3 MARCH 2007, Page 71

Home advantage

FRANK KEATING

By next Wednesday evening, uniquely, five British clubs could be in the last eight of the European Champions’ Cup. There is still, as they say, a lot of football to be played, but I suppose even the possibility remains testament to the strength at the top of the British club game. Mind you, only a small handful of native British footballers will be marking the occasion by actually participating. In these second-leg ties, important home advantage lies with four of the Brit five. On Tuesday, Liverpool await Barcelona at Anfield in the pick of the games; on the same night in London, Chelsea play Porto; on Wednesday, Arsenal and Manchester United are each at home, respectively to PSV Eindhoven and Lille, while Scottish champions Celtic travel to the daunting San Siro where, after a scoreless match in Glasgow, the strutters of Milan are presuming to put on a festive party.

A defeat by 1-0 in Holland has Arsenal’s continuing campaign also hanging by a deli cate thread: how hot and cold they blow.
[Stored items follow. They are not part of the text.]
Relaxed point defects in Bi2CdO4 (I41/amd)

Each is one defect in a periodic cell, named by the atoms that it adds and removes. Nearby atoms may have rearranged, and its site needn't be the most stable one. Unless it was free, the lattice is the bulk crystal's, which may come from another functional.

O in place of one Bi atom (Bi31Cd16O65, charge +1), loosely relaxed in r2SCAN:
112
Lattice="-7.2884 -7.2884 -4.6655 7.2884 -7.2884 4.6655 -14.5768 0 9.331" pbc="T T T"
O -7.151 -5.989 -2.084
O -7.361 -7.293 -1.937
O -6.119 -5.569 -1.36
O -4.488 -8.469 -1.305
O -10.185 -8.417 -1.258
O -2.006 -6.624 -1.074
Bi -2.414 -8.783 -1.022
O -3.622 -3.725 -0.963
Bi -5.39 -10.954 -0.294
O -3.336 -10.945 -0.032
Cd -9.023 -7.14 0.149
Bi -5.32 -3.611 0.217
Cd -5.434 -7.3 0.295
O -2.762 -8.013 1.042
O -8.921 -9.381 1.154
O -5.654 -9.438 1.209
O -12.089 -8.075 1.172
Bi -2.173 -5.984 1.223
O -4.407 -5.535 1.212
Bi -2.33 -1.31 1.202
O -5.656 -12.389 1.252
Bi -12.44 -5.975 1.318
O -10.286 -5.641 1.285
O -4.363 -1.99 1.297
O -7.285 -7.048 1.55
Bi 0.016 -8.984 2.034
O -0.167 -6.914 2.14
Cd -10.816 -9.262 2.513
Bi -7.296 -12.979 2.638
Cd -3.751 -12.605 2.579
Cd -3.767 -9.218 2.553
Bi -7.313 -8.852 2.606
O -14.51 -6.968 2.567
O -17.301 -6.033 3.428
O -2.864 -6.047 3.402
O 2.655 -6.023 3.368
O -1.639 -12.521 3.518
O -13.015 -9.354 3.541
O -1.548 -9.247 3.502
O -11.721 -6.039 3.469
O 1.47 -9.134 3.557
O 5.111 -8.045 3.608
O -9.32 -7.92 3.585
O -5.297 -7.892 3.597
Bi -9.625 -5.774 3.609
Bi -4.95 -5.761 3.611
Bi 4.767 -5.848 3.614
O -5.328 -13.899 3.69
Bi -4.947 -1.5 3.764
O -10.629 -10.949 3.955
O -3.93 -10.887 3.996
Bi -12.582 -3.651 4.406
Bi -1.996 -3.624 4.377
Cd -16.161 -7.374 4.762
Cd -12.86 -7.379 4.779
Cd -1.685 -7.322 4.792
O -4.022 -3.56 4.841
Bi -2.065 -10.888 4.943
O -10.564 -3.633 4.891
Bi -12.448 -10.947 4.979
Cd 1.83 -7.333 4.951
O 4.161 -6.688 5.655
O -19.267 -6.491 5.719
Bi -19.56 -8.56 5.805
O -9.616 -6.44 5.772
O -4.864 -6.42 5.773
O -16.029 -5.163 5.807
O -1.637 -5.133 5.831
O -9.617 -0.841 5.769
Bi -9.395 -13.314 5.922
O -11.526 -13.02 5.923
O -17.487 -8.892 5.891
O -11.517 -8.833 5.907
O -2.974 -8.812 5.937
Bi -9.371 -8.544 5.925
O -12.908 -5.166 5.867
O -12.948 -2.137 5.88
Bi -5.138 -8.526 5.958
O 0.026 -7.484 6.234
O -14.513 -7.571 6.267
Bi -7.252 -5.585 6.737
Bi -7.247 -1.697 6.743
Cd -17.982 -5.365 6.985
O -7.235 -7.62 7.146
Cd -10.95 -5.301 7.103
Cd -10.945 -2.008 7.081
Cd -3.552 -5.33 7.154
Bi -14.497 -5.754 7.291
O -10.037 -8.547 8.101
O -4.456 -8.504 8.118
Bi -12.151 -8.79 8.188
Bi -2.351 -8.77 8.24
O -12.401 -6.661 8.198
O -2.049 -6.638 8.24
O -8.776 -5.281 8.213
O -5.748 -5.258 8.229
O -8.749 -2.075 8.204
O -12.392 -0.661 8.225
Bi -12.121 -13.074 8.28
O -11.145 -3.645 8.619
Bi -9.15 -10.925 9.02
O -11.159 -10.951 9.532
Cd -8.934 -7.214 9.471
Cd -5.578 -7.206 9.494
Bi -9.322 -3.671 9.636
O -12.248 -8.143 10.389
O -8.826 -9.424 10.517
Bi -12.447 -6.021 10.508
O -10.284 -5.781 10.63
O -7.266 -7.03 10.955
Cd -10.868 -9.285 11.639
Bi -7.254 -8.851 11.956

O in place of one Bi atom (Bi31Cd16O65, charge +3), loosely relaxed in r2SCAN:
112
Lattice="-7.2884 -7.2884 -4.6655 7.2884 -7.2884 4.6655 -14.5768 0 9.331" pbc="T T T"
Bi -7.177 -5.756 -2.621
O -7.179 -7.582 -1.635
O -4.295 -8.953 -1.306
Bi -2.185 -8.604 -1.23
O -5.632 -5.129 -1.243
O -2.451 -6.512 -1.061
O -3.351 -3.475 -0.359
Bi -5.253 -10.942 -0.27
Cd -5.465 -7.373 -0.182
Cd -8.689 -7.241 0.01
Bi -5.366 -3.563 0.285
O -3.384 -10.952 0.646
Bi -2.471 -1.522 0.872
O -8.842 -9.297 1.009
O -2.303 -13.933 1.052
O -5.776 -9.305 1.106
O -2.23 -8.041 1.123
O -5.731 -12.596 1.239
O -12.868 -7.926 1.193
O -4.511 -6.006 1.244
Bi -2.391 -5.929 1.165
O -10.279 -6.287 1.253
Bi -12.306 -5.848 1.357
Bi -0.071 -8.856 2.027
Cd -11.056 -9.154 2.089
O -7.462 -6.981 2.111
Cd -3.536 -12.548 2.251
Cd -3.686 -9.335 2.319
Bi -14.559 -8.518 2.324
Bi -7.327 -9.011 2.565
O -0.09 -7.006 2.98
O -4.437 -0.88 3.294
O -12.975 -9.485 3.401
O 1.518 -9.396 3.438
O -14.531 -6.816 3.427
Bi -9.482 -6.108 3.409
Bi -5.169 -6.036 3.436
O -11.702 -5.83 3.428
O 2.899 -5.831 3.414
O -4.664 -14.163 3.507
O -1.454 -12.514 3.498
O -1.608 -9.45 3.453
O 4.98 -8.086 3.504
Bi 5.008 -5.92 3.54
O -3.021 -5.849 3.455
O -3.154 -1.219 3.473
O -9.739 -8.202 3.572
O -5.121 -8.147 3.583
O -3.955 -11.127 4.031
Bi -2.161 -3.709 4.41
Bi -12.496 -3.549 4.413
O -10.613 -11.165 4.466
Cd -1.727 -7.281 4.582
Cd 1.526 -7.242 4.59
Bi -2.063 -10.961 4.867
Cd -12.877 -7.127 4.928
Cd -16.253 -7.019 4.857
Bi -12.629 -10.937 4.973
O -10.624 -3.58 5.312
O -3.947 -3.642 5.445
Bi -9.612 -12.973 5.638
Bi -19.417 -8.77 5.655
O 2.744 -8.711 5.718
O -19.592 -6.618 5.73
O -9.537 -6.588 5.701
O -8.838 -0.673 5.693
Bi -9.641 -8.707 5.821
O -2.948 -8.718 5.811
O -5.121 -6.564 5.772
O -12.997 -2.005 5.811
O -11.772 -8.742 5.901
Bi -5.092 -8.66 5.906
O -17.304 -8.645 5.862
O -13.028 -5.064 5.932
O -1.542 -5.142 5.851
O -16.106 -5.019 5.973
O -0.337 -7.637 6.435
O -14.604 -7.461 6.632
Bi -7.29 -5.688 6.701
Cd -10.747 -1.951 6.841
Cd -18.244 -5.185 6.935
Cd -10.867 -5.181 6.974
Cd -3.745 -5.241 7.014
Bi -0.062 -5.755 7.246
Bi -14.533 -5.529 7.386
O -7.262 -7.588 7.562
Bi -2.14 -8.62 7.892
O -8.756 -2.318 7.945
Bi -12.227 -13.262 8.117
O -10.126 -12.967 8.102
O -10.214 -8.69 8.097
O -4.332 -8.731 8.06
Bi -12.33 -8.584 8.22
O -12.253 -6.457 8.229
O -2.381 -6.526 8.234
O -8.866 -5.272 8.156
O -5.757 -5.193 8.187
O -12.037 -0.791 8.186
O -11.147 -3.585 8.874
Bi -9.303 -10.858 9.061
Cd -8.872 -7.297 9.311
Cd -5.693 -7.312 9.261
Bi -9.225 -3.743 9.612
O -11.199 -10.855 9.946
O -12.38 -7.934 10.437
Bi -12.225 -5.812 10.448
O -8.804 -9.28 10.494
O -4.319 -6.19 10.599
O -10.106 -5.829 10.578
O -7.248 -6.935 11.149
Cd -11.008 -9.3 11.59
Bi -7.253 -8.858 11.9

O in place of one Bi atom (Bi31Cd16O65, charge -1), loosely relaxed in r2SCAN:
112
Lattice="-7.2884 -7.2884 -4.6655 7.2884 -7.2884 4.6655 -14.5768 0 9.331" pbc="T T T"
Bi -7.238 -5.678 -2.59
Cd -3.669 -5.287 -2.349
O -7.345 -7.554 -1.696
O -10.326 -8.318 -1.322
O -4.464 -8.712 -1.247
O -5.723 -5.237 -1.155
Bi -2.359 -8.716 -1.099
O -2.277 -6.585 -1.1
O -3.335 -3.769 -0.632
Bi -5.292 -10.958 -0.268
Cd -5.726 -7.3 -0.001
Cd -8.882 -7.161 0.043
Bi -5.221 -3.579 0.263
O -3.36 -10.838 0.502
O -4.329 -1.526 0.843
O -2.249 -13.775 0.995
O -8.888 -9.248 1.103
O -2.325 -8.033 1.102
Bi -2.35 -5.908 1.098
Bi -2.318 -1.315 1.109
O -5.628 -12.499 1.217
O -5.794 -9.407 1.16
Bi -12.245 -5.935 1.242
O -4.447 -5.937 1.262
O -10.126 -5.815 1.345
O -12.453 -7.949 1.482
O -7.253 -6.978 1.818
Bi -0.015 -8.897 1.994
Bi -14.499 -8.875 2.056
Cd -3.542 -12.471 2.269
Cd -3.696 -9.32 2.327
Cd -10.982 -9.299 2.394
Bi -7.351 -8.905 2.585
O 0.057 -7 2.841
O -14.704 -7.004 2.978
O 1.508 -9.504 3.365
O 2.906 -5.883 3.405
Bi 5.03 -5.948 3.427
O -1.503 -12.409 3.487
O -1.551 -9.337 3.453
O 5.114 -8.064 3.51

Chelsea and Manchester United each returned with a precious away goal 10 days ago and both expect next week to build on that prized advantage. Liverpool, of course, brought back two priceless goals from Barcelona after a rare victory for any Nou Camp visitors; for all that they should beware, for I doubt the Cup holders will be so flighty or so fretfully insecure for two consecutive ties. Should Barcelona score early on Tuesday it could set up one of those ravishingly operatic European nights at Anfield in which calm control and defensive sobriety fly out of the window.

I am ancient enough to have been legging round Europe even before that first string of heady Liverpool runs three decades ago. I cut my teeth with Sir Matt Busby’s European expeditions with Manchester United in the 1960s. We celebrate this spring the two-score anniversary of a British club’s first European Cup victory, in 1967 by Celtic’s imperishables, (followed, the year after, by United), but also the half-century birthday of Busby’s trailblazers of 1957 — his ‘Babes’ who were to be so wretchedly dismantled in the air crash at Munich a year later. Busby entered that team when the fledgling competition was in only its second year. Begun in the 1955–56 season, English champs, Chelsea, had feebly refused to enter on the instructions of the haughtily insular Football League — so the first British club ‘in Europe’ was Edinburgh’s Hibernian, who played six matches and reached the semifinals of that auspicious inaugural tournament.

Following United and Liverpool in Europe has seared some fabled flashbacks into the mind all right, but for more tranquil recollection I relish warm, stored memories of the less frantic intensities of the more junior and leisurely Uefa Cup. With Ipswich Town, for instance, who annually qualified all through the 1970s; here truly was ‘a bunch of lovely lads’ to travel with: Bobby Robson, charming, cheery and wise, was manager, and bonny brewer John Cobbold the club chairman. Mr John’s sole strict target for Bobby each new season was simply to qualify for the Uefa Cup: ‘Well, how else can we stock up on our duty-frees?’ His dowager mater Lady Blanche was club president. When Ipswich made the final in 1978 at Wembley, in the royal box’s pre-match ante-room a bootlicking FA flunkey at once toadied up to mother and son: ‘Could I introduce you to Mrs Thatcher?’ Replied Lady B: ‘Frankly, my dear, we’d far prefer two very large gin-and-tonics.’